Together, they dive into how the business and legal framework have evolved into, as Lori described it, “a web of complicated and ambiguous rules and laws” that are very hard for student-athletes to navigate. Lori explains that when the NCAA removed its restrictions on NIL rights, it set new rules for athletes to maintain eligibility. One of those rules requires athletes to comply with state laws concerning NIL rights. However, this can be difficult, as 24 states adopted NIL legislation or executive orders, and those laws were far from uniform.
The discussion moves on to examples of how law varies across states, including California and Texas, two of the richest recruiting territories in the country. They touch on how California encourages and promotes high school students engaging in NIL activity, whereas Texas prohibits them from doing so. In other states, an athlete’s NIL rights might be restricted by the state association for a given sport. In those states, if an athlete is at high school that is a member of the state association for a particular sport, the athlete may lose eligibility for engaging in NIL activity based on the state association’s rules.
Lori and John also discuss the restrictions in some states that NIL contracts cannot extend past an athlete’s college eligibility. They observe that the intent behind such restrictions is likely to prevent large, powerful brands from locking young athletes into low-value long-term contracts early in their careers before they’ve established their personal brands. However, they also discuss the anomaly that these restrictions might prevent athletes from monetizing their NIL rights after their playing careers are over, but when their name, image, and likeness still have value.
The discussion then turns to how agencies now analyze their potential opportunities with an athlete, by looking at NCAA rules, the laws of any states that might be involved, and the individual school’s policies. Lori and John note that despite the recent changes to NIL rights, athletes still cannot get paid to play a sport or for achieving certain benchmarks while playing.
Lori and John then explore the arrangements that some booster clubs have at universities where they create collectives that provide NIL opportunities for athletes. These collectives are currently under investigation by the NCAA and vary widely in how they operate. The two compare collectives that offer the same income opportunities to every athlete and those that offer more to certain star players than to others. They also discuss the potential that these differently structured collectives have for affecting team chemistry over time. They explain that while boosters may form collectives for exploiting NIL rights, the schools the athletes attend cannot form such collectives as that would violate rules against offering students financial inducements.
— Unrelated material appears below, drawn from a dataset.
Computed values

We ran PET-OMAD-S (machine-learned potential) on Pb₅Zr₃Ti₂O₁₅ in Cm (uniaxial [100] strain of -1%) and found that its mean atomic volume is 14 Å^3/atom.
We ran GGA-PBE on a sheet of GdLaBr6 and found that its avg. NN distance rNN is 2.863 angstrom, its thickness between the outermost atoms is 3.294 angstrom, its a-axis length is 7.585 angstrom and its average distance from the La site to its 6 nearest neighbors is 2.961 angstrom.
We ran HSE06@PBE on In₃GaSe₄ in P3m1 ((0001) biaxial strain, ε = -2%) and found that its calculated lowest direct band-gap energy E_dir is 1.400 eV.
When HfTi3O8 in Immm is calculated with AM05, the mean atomic volume is 11 Å^3/atom.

Finally, John asks Lori to provide some advice to current or prospective college athletes about what to expect when trying to navigate the NIL laws. Among other advice, she suggests that athletes exercise caution with their NIL rights, as a misstep in this field could jeopardize their eligibility. She also suggests that they consult frequently with their school athletic director to learn the school’s policies in addition to the NCAA’s rules and the applicable state law.